Top of Passage to read
Posts Tagged ‘Northwest poetry’

A Poet a Day 15: Carlos Reyes

Thursday, April 15th, 2010

Nothing says taxes like long lines and drinking. With tax day in mind, it’s my pleasure to feature two poems from Carlos Reyes, “In the Line at the Post Office,” and “Shot Glass.” Both poems appear The Book of Shadows (© 2009, Lost Horse Press), his recent collection of new and selected poems.



THOUGHTS ABOUT THE POEMS

The poems exemplify what Carlos does best — drill down to revelation through clean, thoughtful, and well-crafted language, while letting images carry and drive them forward. They remind me of Whitman’s adage that sometimes the power of a work has as much to do with what’s not being said as it does with what rests on the page.



In the Line at the Post Office


The man near
the head of the line

turns to face us
licks stamps

his tongue out
like someone

taking communion.
Up on the wall

Christ on the clock
arms outstretched

says quarter to three.
That his right hand tries

to raise itself, that
his left hand slumps

is an illusion.
The waterclock

has stopped, the
last seconds dry

on his pale wrists.

**

Shot Glass



With the bottom
of the thick glass

he works chancres
into the mahogany

the heel of his hand
rests on what

germs reside there
though the bar

is wiped clean
and shines in the

light of the afternoon
sun stabbing through

the smoky glass
The bar is filthy

half the lives
who come here

are lost in the
dirty wiping rag

the other half
in the porous wood

plank where they
have left

—scratched there
with coins’ serrated edges—

their scars

**

A Poet a Day is a month-long celebration of poets and poetry, in honor of National Poetry Month. Writers reserve all rights to their work, and all work appears with their permission.
Bottom of Passage to read
### Work to complete
According to the blog post on Carlos Reyes, which press published The Book of Shadows in 2009?
Top of Stored data
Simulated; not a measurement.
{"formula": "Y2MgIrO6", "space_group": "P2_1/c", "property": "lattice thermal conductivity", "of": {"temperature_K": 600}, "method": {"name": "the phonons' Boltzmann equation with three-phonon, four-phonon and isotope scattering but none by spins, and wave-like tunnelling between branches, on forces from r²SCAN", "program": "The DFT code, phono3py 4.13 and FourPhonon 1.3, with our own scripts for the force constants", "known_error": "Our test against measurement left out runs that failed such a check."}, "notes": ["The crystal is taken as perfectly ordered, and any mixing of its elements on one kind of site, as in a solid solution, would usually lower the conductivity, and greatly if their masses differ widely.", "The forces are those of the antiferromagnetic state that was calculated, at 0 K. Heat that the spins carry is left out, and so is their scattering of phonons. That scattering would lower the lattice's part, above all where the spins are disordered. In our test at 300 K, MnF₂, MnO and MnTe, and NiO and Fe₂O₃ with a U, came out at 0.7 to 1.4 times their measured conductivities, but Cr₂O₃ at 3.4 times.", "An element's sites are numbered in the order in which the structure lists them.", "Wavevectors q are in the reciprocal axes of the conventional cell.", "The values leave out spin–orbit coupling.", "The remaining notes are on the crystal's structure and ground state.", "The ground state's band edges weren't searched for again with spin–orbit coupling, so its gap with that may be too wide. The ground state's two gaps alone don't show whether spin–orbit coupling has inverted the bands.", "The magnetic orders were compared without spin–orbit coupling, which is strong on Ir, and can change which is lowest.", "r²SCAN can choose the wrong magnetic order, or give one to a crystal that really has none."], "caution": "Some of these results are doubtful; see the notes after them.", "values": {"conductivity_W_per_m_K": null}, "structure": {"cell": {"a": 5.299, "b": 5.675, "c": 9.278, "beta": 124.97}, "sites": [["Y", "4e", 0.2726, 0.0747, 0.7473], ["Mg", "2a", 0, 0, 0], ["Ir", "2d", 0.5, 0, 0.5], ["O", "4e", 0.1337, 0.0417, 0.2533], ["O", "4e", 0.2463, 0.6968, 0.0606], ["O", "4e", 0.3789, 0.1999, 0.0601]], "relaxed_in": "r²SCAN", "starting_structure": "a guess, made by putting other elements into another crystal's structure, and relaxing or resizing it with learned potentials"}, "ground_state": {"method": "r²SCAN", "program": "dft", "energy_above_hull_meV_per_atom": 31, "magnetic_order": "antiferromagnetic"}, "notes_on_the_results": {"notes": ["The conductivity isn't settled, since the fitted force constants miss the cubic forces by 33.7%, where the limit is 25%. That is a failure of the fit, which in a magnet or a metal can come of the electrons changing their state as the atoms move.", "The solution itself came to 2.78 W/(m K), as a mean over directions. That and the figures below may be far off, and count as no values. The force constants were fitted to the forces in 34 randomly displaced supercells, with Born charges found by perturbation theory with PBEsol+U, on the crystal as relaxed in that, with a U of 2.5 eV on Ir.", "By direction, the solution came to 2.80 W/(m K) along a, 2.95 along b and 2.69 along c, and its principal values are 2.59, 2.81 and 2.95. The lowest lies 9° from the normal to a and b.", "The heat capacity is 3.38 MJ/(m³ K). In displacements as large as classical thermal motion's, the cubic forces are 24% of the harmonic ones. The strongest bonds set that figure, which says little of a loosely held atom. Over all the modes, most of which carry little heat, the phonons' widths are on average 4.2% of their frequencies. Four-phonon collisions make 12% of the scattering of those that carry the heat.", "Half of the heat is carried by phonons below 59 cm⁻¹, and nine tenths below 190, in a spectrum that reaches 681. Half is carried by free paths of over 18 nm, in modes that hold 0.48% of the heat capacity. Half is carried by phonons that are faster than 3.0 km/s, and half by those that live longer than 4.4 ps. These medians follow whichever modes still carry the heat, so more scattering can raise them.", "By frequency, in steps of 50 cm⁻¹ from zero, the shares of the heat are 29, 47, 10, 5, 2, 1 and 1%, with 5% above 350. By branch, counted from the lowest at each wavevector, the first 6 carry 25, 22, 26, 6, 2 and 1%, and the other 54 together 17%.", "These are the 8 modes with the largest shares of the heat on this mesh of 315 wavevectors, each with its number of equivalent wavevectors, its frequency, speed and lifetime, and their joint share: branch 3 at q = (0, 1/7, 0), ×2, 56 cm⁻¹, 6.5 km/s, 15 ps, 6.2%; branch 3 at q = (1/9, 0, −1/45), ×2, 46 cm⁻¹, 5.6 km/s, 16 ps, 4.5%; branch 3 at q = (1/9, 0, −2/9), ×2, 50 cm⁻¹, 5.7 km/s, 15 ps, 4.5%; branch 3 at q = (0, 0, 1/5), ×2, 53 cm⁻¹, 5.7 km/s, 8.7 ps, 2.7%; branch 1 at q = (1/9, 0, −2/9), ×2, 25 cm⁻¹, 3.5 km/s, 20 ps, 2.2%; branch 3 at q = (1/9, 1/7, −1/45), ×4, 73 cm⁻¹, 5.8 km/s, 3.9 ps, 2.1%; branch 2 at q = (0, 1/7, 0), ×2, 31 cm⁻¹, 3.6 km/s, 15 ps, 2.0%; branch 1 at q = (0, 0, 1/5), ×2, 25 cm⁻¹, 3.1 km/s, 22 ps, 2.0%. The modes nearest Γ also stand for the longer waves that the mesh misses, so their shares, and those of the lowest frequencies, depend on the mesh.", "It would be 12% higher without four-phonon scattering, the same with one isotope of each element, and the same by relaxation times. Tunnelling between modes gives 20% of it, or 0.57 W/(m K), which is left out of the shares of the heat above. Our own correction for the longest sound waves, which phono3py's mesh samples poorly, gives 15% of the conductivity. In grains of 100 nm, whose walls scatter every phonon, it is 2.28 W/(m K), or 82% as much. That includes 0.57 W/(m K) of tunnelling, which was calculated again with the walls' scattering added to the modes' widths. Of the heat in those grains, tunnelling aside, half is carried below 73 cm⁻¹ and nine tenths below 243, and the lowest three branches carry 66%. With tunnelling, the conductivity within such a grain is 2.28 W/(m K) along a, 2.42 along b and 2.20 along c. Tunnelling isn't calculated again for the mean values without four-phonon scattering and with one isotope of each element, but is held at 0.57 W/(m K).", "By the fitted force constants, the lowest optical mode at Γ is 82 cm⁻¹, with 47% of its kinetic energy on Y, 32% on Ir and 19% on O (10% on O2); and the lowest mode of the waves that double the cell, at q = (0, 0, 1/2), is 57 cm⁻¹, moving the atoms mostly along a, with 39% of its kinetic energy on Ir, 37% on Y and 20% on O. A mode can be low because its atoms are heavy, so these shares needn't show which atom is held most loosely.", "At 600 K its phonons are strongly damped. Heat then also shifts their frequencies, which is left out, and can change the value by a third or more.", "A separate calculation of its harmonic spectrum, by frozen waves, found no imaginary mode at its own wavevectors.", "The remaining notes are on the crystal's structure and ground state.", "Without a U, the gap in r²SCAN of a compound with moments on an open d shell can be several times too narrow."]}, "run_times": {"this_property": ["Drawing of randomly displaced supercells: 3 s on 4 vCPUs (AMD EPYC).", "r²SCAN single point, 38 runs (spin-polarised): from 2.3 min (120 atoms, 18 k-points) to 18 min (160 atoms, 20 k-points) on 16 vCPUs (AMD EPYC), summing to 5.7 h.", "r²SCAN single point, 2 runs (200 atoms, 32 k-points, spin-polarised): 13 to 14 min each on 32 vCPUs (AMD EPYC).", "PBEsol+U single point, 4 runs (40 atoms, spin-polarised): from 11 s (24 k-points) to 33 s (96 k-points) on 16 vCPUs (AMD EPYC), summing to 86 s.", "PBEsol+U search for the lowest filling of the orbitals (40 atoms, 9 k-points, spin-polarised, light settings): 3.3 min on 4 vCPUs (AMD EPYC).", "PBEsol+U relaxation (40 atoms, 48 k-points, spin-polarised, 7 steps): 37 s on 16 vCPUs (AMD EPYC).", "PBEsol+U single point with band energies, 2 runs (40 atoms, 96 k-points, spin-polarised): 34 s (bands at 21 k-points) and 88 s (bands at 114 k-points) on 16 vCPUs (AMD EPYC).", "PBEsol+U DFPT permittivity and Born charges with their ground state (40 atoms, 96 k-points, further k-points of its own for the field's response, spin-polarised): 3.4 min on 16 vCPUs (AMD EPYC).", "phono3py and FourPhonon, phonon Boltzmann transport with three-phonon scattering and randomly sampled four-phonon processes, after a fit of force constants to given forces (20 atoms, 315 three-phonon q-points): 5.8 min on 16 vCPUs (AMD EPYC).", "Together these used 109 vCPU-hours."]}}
Bottom of Stored data
### Answer section
Lost Horse Press.